### ACTION ITEM
In the data below, find the line that contains "When MnBi (hexagonal, K1, 298" and the line that contains "unit cell: a = 6.12 Å, b = 6.12 Å". Copy both, plus every line between them, exactly.

### PROVIDED RECORDS
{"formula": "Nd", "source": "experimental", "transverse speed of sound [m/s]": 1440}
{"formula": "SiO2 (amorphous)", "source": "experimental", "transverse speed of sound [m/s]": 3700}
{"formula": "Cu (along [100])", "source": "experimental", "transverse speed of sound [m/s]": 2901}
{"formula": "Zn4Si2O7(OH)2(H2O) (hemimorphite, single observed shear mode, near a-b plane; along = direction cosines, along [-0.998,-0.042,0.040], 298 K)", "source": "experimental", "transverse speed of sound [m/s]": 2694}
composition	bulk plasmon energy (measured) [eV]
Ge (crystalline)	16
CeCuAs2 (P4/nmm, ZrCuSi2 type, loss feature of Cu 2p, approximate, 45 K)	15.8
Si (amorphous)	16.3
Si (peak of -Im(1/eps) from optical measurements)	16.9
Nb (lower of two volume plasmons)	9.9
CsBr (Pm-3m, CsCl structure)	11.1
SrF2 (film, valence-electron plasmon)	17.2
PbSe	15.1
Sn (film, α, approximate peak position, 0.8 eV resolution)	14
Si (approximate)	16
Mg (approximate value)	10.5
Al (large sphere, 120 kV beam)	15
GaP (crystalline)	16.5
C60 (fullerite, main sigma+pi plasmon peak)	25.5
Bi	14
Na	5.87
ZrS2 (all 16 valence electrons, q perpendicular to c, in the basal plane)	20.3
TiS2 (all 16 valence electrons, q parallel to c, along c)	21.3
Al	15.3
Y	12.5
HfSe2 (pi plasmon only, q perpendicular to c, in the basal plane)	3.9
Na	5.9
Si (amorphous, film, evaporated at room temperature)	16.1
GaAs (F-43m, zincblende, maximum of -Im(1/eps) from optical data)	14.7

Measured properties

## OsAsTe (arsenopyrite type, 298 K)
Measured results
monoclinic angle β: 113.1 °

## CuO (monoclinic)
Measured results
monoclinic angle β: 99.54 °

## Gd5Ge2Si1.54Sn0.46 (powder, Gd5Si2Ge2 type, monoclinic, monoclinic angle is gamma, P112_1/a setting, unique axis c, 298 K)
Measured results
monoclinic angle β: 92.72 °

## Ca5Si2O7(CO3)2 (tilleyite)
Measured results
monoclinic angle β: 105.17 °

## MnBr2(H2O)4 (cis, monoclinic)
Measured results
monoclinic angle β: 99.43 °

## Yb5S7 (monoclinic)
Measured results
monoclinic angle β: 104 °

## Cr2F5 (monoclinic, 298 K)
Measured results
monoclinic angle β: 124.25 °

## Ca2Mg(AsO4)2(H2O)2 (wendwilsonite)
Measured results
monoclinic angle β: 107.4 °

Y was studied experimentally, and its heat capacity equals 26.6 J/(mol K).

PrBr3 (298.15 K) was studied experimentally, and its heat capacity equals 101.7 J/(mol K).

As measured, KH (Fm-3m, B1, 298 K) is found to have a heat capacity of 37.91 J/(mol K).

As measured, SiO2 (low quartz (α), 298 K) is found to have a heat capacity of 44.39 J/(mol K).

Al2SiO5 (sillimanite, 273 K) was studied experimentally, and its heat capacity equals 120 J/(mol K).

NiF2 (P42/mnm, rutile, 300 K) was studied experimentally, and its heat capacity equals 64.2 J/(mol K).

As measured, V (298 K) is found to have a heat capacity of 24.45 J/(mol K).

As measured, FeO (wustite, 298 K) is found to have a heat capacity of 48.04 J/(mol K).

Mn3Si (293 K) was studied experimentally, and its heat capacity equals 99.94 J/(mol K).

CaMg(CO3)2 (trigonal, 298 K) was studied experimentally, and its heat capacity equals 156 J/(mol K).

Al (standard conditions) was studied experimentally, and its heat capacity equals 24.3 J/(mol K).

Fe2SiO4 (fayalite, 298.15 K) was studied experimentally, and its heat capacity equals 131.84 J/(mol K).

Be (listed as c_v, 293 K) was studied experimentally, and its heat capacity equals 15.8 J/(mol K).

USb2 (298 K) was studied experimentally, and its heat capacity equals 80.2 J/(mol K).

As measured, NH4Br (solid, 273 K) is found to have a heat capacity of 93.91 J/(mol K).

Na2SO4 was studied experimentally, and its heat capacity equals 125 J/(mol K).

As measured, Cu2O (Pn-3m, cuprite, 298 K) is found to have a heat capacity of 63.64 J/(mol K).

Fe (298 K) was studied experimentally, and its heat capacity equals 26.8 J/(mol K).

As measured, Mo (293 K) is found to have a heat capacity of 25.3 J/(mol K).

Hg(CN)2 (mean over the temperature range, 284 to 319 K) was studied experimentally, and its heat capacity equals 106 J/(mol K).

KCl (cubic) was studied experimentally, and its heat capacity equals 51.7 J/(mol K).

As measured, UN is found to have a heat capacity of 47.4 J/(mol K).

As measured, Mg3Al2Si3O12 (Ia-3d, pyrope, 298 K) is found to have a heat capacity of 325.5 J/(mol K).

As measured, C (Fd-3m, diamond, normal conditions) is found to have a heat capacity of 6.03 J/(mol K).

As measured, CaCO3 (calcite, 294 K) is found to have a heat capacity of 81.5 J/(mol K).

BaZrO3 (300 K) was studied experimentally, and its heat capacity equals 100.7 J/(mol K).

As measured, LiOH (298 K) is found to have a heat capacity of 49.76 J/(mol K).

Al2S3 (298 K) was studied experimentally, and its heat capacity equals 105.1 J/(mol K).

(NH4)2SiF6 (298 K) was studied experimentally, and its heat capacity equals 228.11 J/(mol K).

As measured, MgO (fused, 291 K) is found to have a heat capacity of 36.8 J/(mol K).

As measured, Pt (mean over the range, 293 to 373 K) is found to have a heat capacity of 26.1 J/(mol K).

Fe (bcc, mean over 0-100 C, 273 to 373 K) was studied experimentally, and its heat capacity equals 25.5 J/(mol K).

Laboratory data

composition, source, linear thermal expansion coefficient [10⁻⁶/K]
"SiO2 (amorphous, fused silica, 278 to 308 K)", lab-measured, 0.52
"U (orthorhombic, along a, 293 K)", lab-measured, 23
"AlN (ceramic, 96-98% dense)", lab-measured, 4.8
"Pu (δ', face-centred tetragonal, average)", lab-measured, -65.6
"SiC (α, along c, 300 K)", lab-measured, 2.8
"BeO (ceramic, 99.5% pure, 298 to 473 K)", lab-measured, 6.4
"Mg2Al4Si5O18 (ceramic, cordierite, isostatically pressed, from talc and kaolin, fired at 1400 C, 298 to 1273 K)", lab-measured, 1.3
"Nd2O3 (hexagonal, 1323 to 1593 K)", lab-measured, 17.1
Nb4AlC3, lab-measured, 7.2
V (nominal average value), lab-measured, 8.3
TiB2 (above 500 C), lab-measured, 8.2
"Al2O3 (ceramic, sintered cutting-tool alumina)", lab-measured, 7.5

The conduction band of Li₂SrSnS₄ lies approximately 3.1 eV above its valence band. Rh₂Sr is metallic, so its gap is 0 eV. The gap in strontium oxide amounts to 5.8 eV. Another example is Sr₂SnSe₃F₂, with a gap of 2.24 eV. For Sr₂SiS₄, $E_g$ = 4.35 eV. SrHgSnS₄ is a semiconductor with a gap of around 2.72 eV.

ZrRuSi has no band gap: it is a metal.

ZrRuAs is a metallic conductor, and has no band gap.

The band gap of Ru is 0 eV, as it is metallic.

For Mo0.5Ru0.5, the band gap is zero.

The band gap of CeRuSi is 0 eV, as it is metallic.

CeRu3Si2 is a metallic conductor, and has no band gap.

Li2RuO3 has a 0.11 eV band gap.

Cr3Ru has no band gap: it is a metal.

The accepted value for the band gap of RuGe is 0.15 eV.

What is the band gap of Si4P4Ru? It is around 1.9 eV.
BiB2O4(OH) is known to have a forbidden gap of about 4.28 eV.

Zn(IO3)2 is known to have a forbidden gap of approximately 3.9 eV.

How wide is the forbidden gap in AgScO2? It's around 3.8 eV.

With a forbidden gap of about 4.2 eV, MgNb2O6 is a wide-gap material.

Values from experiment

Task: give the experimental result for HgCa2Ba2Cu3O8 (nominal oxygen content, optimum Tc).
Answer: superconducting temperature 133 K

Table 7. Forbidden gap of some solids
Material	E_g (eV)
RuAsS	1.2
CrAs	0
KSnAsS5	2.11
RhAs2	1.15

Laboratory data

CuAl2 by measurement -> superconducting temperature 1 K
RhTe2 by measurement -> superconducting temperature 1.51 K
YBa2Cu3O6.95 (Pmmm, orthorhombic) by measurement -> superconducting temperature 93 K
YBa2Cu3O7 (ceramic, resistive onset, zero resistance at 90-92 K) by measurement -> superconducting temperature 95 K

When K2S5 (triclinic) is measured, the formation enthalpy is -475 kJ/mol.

---

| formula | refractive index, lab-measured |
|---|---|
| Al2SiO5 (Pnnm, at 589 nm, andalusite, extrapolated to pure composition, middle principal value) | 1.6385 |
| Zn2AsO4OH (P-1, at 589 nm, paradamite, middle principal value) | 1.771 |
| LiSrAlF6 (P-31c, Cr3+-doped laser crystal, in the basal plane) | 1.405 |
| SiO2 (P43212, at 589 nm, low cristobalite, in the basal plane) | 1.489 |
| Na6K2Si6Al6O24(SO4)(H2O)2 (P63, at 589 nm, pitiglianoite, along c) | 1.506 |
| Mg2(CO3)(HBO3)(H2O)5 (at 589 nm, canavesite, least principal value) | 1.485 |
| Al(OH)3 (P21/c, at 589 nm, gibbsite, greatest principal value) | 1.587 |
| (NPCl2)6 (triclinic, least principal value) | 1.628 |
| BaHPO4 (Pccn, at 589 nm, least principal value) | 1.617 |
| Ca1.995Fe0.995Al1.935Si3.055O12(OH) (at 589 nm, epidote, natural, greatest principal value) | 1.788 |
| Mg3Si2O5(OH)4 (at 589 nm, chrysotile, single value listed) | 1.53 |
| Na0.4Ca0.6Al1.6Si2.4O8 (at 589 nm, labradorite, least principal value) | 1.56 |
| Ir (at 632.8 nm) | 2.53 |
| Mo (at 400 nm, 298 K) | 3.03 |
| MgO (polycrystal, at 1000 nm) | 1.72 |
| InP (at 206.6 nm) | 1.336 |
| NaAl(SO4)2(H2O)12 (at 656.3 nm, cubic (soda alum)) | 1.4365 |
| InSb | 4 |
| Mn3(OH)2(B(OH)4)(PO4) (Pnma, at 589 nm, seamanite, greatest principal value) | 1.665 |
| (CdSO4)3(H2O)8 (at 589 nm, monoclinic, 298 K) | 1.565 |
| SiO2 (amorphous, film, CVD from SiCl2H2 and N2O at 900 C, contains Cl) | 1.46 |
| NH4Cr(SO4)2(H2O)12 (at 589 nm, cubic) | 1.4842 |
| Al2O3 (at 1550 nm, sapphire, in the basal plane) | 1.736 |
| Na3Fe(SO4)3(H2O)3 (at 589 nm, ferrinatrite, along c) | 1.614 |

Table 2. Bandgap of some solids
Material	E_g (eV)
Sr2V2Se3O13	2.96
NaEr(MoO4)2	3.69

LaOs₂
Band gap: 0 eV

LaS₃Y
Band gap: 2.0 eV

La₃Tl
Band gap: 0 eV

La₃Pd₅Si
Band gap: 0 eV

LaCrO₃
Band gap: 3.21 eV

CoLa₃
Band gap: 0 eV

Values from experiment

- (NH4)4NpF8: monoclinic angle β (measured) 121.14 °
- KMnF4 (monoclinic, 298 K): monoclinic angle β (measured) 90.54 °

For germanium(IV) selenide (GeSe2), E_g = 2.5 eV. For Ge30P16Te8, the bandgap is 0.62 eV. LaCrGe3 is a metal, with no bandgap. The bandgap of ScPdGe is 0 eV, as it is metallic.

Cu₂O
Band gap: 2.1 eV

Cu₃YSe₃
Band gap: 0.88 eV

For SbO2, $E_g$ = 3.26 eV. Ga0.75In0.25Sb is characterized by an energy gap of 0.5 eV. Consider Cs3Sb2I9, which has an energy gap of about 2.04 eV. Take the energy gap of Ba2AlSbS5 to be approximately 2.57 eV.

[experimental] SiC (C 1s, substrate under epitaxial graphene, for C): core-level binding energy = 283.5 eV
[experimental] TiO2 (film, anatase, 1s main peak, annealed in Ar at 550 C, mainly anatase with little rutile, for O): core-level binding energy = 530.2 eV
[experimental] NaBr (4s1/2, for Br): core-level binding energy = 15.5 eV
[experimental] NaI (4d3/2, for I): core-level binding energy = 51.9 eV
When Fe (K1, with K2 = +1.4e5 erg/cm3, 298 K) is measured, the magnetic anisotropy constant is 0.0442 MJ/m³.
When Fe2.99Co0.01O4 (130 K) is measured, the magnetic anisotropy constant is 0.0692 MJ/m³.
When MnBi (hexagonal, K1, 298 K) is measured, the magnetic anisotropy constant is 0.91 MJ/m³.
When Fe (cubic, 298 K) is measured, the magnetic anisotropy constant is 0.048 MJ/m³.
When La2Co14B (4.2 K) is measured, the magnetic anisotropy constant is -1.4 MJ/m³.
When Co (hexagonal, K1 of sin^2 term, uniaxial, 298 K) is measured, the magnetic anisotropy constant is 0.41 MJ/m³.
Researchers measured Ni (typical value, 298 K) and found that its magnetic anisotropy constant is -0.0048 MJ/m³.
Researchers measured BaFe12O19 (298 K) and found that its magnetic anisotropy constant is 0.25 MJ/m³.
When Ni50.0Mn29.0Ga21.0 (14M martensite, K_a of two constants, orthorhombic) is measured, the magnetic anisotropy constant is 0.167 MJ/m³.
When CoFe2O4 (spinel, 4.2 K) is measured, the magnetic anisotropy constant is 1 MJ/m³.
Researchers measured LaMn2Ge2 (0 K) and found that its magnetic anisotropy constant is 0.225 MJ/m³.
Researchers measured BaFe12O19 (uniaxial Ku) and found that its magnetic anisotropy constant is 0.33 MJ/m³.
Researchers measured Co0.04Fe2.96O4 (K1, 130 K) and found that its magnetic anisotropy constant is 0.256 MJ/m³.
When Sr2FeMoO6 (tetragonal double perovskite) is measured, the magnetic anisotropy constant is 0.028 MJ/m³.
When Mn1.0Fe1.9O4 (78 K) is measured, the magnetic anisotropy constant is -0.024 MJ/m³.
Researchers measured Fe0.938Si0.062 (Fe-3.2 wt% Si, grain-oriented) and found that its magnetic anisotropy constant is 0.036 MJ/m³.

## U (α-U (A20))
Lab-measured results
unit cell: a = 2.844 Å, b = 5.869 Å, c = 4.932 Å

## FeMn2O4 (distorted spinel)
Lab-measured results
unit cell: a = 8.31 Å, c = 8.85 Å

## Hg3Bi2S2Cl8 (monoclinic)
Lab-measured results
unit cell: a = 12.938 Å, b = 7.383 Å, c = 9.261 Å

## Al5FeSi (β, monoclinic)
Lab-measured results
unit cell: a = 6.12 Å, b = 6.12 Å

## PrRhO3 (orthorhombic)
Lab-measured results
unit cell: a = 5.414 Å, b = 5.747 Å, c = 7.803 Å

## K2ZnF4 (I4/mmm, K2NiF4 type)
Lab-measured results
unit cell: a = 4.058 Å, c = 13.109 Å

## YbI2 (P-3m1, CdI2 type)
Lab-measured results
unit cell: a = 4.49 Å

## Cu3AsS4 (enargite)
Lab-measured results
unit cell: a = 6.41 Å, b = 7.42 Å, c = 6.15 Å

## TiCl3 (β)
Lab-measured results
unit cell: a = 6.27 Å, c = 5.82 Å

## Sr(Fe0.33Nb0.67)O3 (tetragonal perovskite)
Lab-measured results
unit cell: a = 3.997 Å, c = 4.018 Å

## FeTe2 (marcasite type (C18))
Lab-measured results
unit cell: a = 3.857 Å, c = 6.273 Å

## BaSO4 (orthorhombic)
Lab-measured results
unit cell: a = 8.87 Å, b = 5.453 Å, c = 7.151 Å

---

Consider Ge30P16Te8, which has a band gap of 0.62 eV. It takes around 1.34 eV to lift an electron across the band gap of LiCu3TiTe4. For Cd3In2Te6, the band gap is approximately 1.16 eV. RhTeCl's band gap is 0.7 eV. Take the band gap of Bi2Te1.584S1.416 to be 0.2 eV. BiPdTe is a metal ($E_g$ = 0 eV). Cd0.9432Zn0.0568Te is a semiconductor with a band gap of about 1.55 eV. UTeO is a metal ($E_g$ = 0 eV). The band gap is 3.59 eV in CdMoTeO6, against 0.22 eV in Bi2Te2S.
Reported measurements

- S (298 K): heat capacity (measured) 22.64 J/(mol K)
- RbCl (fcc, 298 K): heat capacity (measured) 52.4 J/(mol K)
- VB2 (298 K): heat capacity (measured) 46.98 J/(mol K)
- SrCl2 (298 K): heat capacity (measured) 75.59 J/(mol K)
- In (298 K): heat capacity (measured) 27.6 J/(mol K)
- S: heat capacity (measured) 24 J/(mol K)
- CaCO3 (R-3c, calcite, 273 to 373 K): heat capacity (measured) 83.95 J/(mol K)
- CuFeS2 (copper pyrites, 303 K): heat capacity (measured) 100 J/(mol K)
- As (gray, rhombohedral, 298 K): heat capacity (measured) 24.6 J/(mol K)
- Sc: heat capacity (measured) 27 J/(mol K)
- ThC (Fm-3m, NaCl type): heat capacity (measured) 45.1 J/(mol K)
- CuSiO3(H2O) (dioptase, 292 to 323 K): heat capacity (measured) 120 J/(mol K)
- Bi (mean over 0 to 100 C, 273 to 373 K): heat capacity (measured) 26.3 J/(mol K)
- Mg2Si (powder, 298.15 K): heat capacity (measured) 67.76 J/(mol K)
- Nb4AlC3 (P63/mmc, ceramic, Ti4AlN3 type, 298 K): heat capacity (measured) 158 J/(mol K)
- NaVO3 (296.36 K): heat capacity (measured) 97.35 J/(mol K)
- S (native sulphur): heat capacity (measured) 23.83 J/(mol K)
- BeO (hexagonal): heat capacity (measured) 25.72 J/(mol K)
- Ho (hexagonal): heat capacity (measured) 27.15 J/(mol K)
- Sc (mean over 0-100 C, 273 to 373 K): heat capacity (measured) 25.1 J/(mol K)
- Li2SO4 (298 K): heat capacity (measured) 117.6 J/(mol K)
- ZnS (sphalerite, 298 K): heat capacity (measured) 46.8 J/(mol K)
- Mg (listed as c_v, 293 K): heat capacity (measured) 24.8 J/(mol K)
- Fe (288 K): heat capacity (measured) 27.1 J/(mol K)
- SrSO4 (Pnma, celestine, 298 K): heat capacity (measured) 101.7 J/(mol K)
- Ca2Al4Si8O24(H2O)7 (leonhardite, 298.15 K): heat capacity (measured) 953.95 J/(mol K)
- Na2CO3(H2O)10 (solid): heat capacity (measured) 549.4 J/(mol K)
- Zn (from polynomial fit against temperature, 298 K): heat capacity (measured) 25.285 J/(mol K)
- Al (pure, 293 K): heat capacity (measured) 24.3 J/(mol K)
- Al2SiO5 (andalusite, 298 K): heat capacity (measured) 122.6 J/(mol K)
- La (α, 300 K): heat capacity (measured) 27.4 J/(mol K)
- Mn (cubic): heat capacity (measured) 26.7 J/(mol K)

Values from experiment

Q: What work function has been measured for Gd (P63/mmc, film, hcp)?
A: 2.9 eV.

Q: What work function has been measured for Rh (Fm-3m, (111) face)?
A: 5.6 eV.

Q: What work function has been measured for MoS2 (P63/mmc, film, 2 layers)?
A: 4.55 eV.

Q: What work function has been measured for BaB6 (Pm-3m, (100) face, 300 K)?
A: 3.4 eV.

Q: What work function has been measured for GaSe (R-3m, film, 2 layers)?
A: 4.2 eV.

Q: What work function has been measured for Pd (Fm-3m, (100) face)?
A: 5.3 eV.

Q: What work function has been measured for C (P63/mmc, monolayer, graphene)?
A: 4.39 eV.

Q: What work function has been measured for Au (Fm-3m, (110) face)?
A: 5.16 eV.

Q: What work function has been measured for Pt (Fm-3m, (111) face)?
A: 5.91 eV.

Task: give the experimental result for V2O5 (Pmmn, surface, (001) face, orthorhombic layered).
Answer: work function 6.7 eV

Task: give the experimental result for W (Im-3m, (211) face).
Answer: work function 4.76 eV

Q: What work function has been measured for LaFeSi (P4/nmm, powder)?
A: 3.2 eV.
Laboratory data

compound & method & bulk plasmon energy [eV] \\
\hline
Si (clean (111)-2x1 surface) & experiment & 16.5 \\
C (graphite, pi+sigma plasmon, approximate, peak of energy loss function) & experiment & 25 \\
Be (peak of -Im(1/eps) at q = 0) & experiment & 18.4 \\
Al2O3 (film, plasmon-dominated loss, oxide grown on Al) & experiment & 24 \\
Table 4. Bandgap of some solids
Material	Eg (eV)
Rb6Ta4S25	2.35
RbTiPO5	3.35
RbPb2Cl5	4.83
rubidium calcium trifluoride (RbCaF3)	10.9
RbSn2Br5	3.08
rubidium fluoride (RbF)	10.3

### TASK ANSWER
When MnBi (hexagonal, K1, 298 K) is measured, the magnetic anisotropy constant is 0.91 MJ/m³.
When Fe (cubic, 298 K) is measured, the magnetic anisotropy constant is 0.048 MJ/m³.
When La2Co14B (4.2 K) is measured, the magnetic anisotropy constant is -1.4 MJ/m³.
When Co (hexagonal, K1 of sin^2 term, uniaxial, 298 K) is measured, the magnetic anisotropy constant is 0.41 MJ/m³.
Researchers measured Ni (typical value, 298 K) and found that its magnetic anisotropy constant is -0.0048 MJ/m³.
Researchers measured BaFe12O19 (298 K) and found that its magnetic anisotropy constant is 0.25 MJ/m³.
When Ni50.0Mn29.0Ga21.0 (14M martensite, K_a of two constants, orthorhombic) is measured, the magnetic anisotropy constant is 0.167 MJ/m³.
When CoFe2O4 (spinel, 4.2 K) is measured, the magnetic anisotropy constant is 1 MJ/m³.
Researchers measured LaMn2Ge2 (0 K) and found that its magnetic anisotropy constant is 0.225 MJ/m³.
Researchers measured BaFe12O19 (uniaxial Ku) and found that its magnetic anisotropy constant is 0.33 MJ/m³.
Researchers measured Co0.04Fe2.96O4 (K1, 130 K) and found that its magnetic anisotropy constant is 0.256 MJ/m³.
When Sr2FeMoO6 (tetragonal double perovskite) is measured, the magnetic anisotropy constant is 0.028 MJ/m³.
When Mn1.0Fe1.9O4 (78 K) is measured, the magnetic anisotropy constant is -0.024 MJ/m³.
Researchers measured Fe0.938Si0.062 (Fe-3.2 wt% Si, grain-oriented) and found that its magnetic anisotropy constant is 0.036 MJ/m³.

## U (α-U (A20))
Lab-measured results
unit cell: a = 2.844 Å, b = 5.869 Å, c = 4.932 Å

## FeMn2O4 (distorted spinel)
Lab-measured results
unit cell: a = 8.31 Å, c = 8.85 Å

## Hg3Bi2S2Cl8 (monoclinic)
Lab-measured results
unit cell: a = 12.938 Å, b = 7.383 Å, c = 9.261 Å

## Al5FeSi (β, monoclinic)
Lab-measured results
unit cell: a = 6.12 Å, b = 6.12 Å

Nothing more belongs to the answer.